Work required: The answer must consist of every record below, transcribed exactly.

Supplied entries:
Relaxed structures: MgW

Biaxial strain was applied to MgW in the (001) plane. Positive strain is tensile. The atoms and the rest of the lattice relaxed, so that the only stress is the imposed one.

MgW (Cmmm), -1.5% biaxial strain in the (001) plane, relaxed in PBEsol (GPAW):
{"group": "Cmmm", "cell": {"a": 3.294, "b": 4.169, "c": 4.73}, "sites": [["Mg", "2c", 0, 0.5, 0.5], ["W", "2a", 0, 0, 0]]}

MgW (Cmmm), -0.75% biaxial strain in the (001) plane, relaxed in PBEsol (GPAW):
{"group": "Cmmm", "cell": {"a": 3.319, "b": 4.201, "c": 4.715}, "sites": [["Mg", "2d", 0, 0, 0.5], ["W", "2b", 0, 0.5, 0]]}

MgW (Cmmm), +0.75% biaxial strain in the (001) plane, relaxed in PBEsol (GPAW):
{"group": "Cmmm", "cell": {"a": 3.369, "b": 4.265, "c": 4.684}, "sites": [["Mg", "2c", 0, 0.5, 0.5], ["W", "2a", 0, 0, 0]]}

MgW (Cmmm), +1.5% biaxial strain in the (001) plane, relaxed in PBEsol (GPAW):
{"group": "Cmmm", "cell": {"a": 3.394, "b": 4.296, "c": 4.668}, "sites": [["Mg", "2c", 0, 0.5, 0.5], ["W", "2a", 0, 0, 0]]}

MgW (Cmmm), +1.5% biaxial strain in the (001) plane, other dimensions held, relaxed in PBEsol (GPAW):
{"group": "Cmmm", "cell": {"a": 3.394, "b": 4.296, "c": 4.7}, "sites": [["Mg", "2c", 0, 0.5, 0.5], ["W", "2a", 0, 0, 0]]}

Se 2.684 0.417 6.96
Se 8.831 6.328 7.118
Se 2.834 6.423 7.148
Se 12.21 3.102 7.218
Se 6.107 3.028 7.289
Si 1.278 1.496 8.423
Si 7.364 1.487 8.405
Ag 10.285 4.585 8.423
Ag 4.08 4.479 8.49

Te in place of one Cd atom (Ag12Cd5Se18Si6Te7, charge +2), loosely relaxed in r2SCAN+rVV10:
48
Lattice="3.063 9.1829 -5.6138 0.003 0.1237 11.3223 12.0271 -0.0284 -0.0454" pbc="T T T"
Se 6.183 9.078 -4.103
Se 12.119 9.055 -4.106
Si 13.44 7.589 -2.985
Si 7.406 7.568 -2.901
Se 11.947 6.102 -1.913
Se 6.054 6.132 -1.745
Te 2.872 2.74 -1.409
Te 8.833 2.662 -1.442
Te 8.952 8.813 -1.366
Te 14.91 8.789 -1.355
Cd 7.549 4.741 -0.08
Te 13.373 4.798 -0.067
Ag 10.722 1.199 -0.024
Ag 4.839 1.274 0.076
Ag 10.927 7.381 0.093
Ag 4.923 7.468 0.146
Se 5.764 3.34 1.343
Se 11.699 3.141 1.441
Se 9.187 6.036 1.525
Se 3.267 6.117 1.684
Ag 7.107 1.503 2.647
Ag 13.149 7.671 2.638
Ag 1.205 1.395 2.705
Ag 7.191 7.563 2.688
Si 4.433 4.488 2.809
Si 10.34 4.536 2.781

Answer to this task:
Relaxed structures: MgW

Biaxial strain was applied to MgW in the (001) plane. Positive strain is tensile. The atoms and the rest of the lattice relaxed, so that the only stress is the imposed one.

MgW (Cmmm), -1.5% biaxial strain in the (001) plane, relaxed in PBEsol (GPAW):
{"group": "Cmmm", "cell": {"a": 3.294, "b": 4.169, "c": 4.73}, "sites": [["Mg", "2c", 0, 0.5, 0.5], ["W", "2a", 0, 0, 0]]}

MgW (Cmmm), -0.75% biaxial strain in the (001) plane, relaxed in PBEsol (GPAW):
{"group": "Cmmm", "cell": {"a": 3.319, "b": 4.201, "c": 4.715}, "sites": [["Mg", "2d", 0, 0, 0.5], ["W", "2b", 0, 0.5, 0]]}

MgW (Cmmm), +0.75% biaxial strain in the (001) plane, relaxed in PBEsol (GPAW):
{"group": "Cmmm", "cell": {"a": 3.369, "b": 4.265, "c": 4.684}, "sites": [["Mg", "2c", 0, 0.5, 0.5], ["W", "2a", 0, 0, 0]]}

MgW (Cmmm), +1.5% biaxial strain in the (001) plane, relaxed in PBEsol (GPAW):
{"group": "Cmmm", "cell": {"a": 3.394, "b": 4.296, "c": 4.668}, "sites": [["Mg", "2c", 0, 0.5, 0.5], ["W", "2a", 0, 0, 0]]}

MgW (Cmmm), +1.5% biaxial strain in the (001) plane, other dimensions held, relaxed in PBEsol (GPAW):
{"group": "Cmmm", "cell": {"a": 3.394, "b": 4.296, "c": 4.7}, "sites": [["Mg", "2c", 0, 0.5, 0.5], ["W", "2a", 0, 0, 0]]}

Se 2.684 0.417 6.96
Se 8.831 6.328 7.118
Se 2.834 6.423 7.148
Se 12.21 3.102 7.218
Se 6.107 3.028 7.289
Si 1.278 1.496 8.423
Si 7.364 1.487 8.405
Ag 10.285 4.585 8.423
Ag 4.08 4.479 8.49

Te in place of one Cd atom (Ag12Cd5Se18Si6Te7, charge +2), loosely relaxed in r2SCAN+rVV10:
48
Lattice="3.063 9.1829 -5.6138 0.003 0.1237 11.3223 12.0271 -0.0284 -0.0454" pbc="T T T"
Se 6.183 9.078 -4.103
Se 12.119 9.055 -4.106
Si 13.44 7.589 -2.985
Si 7.406 7.568 -2.901
Se 11.947 6.102 -1.913
Se 6.054 6.132 -1.745
Te 2.872 2.74 -1.409
Te 8.833 2.662 -1.442
Te 8.952 8.813 -1.366
Te 14.91 8.789 -1.355
Cd 7.549 4.741 -0.08
Te 13.373 4.798 -0.067
Ag 10.722 1.199 -0.024
Ag 4.839 1.274 0.076
Ag 10.927 7.381 0.093
Ag 4.923 7.468 0.146
Se 5.764 3.34 1.343
Se 11.699 3.141 1.441
Se 9.187 6.036 1.525
Se 3.267 6.117 1.684
Ag 7.107 1.503 2.647
Ag 13.149 7.671 2.638
Ag 1.205 1.395 2.705
Ag 7.191 7.563 2.688
Si 4.433 4.488 2.809
Si 10.34 4.536 2.781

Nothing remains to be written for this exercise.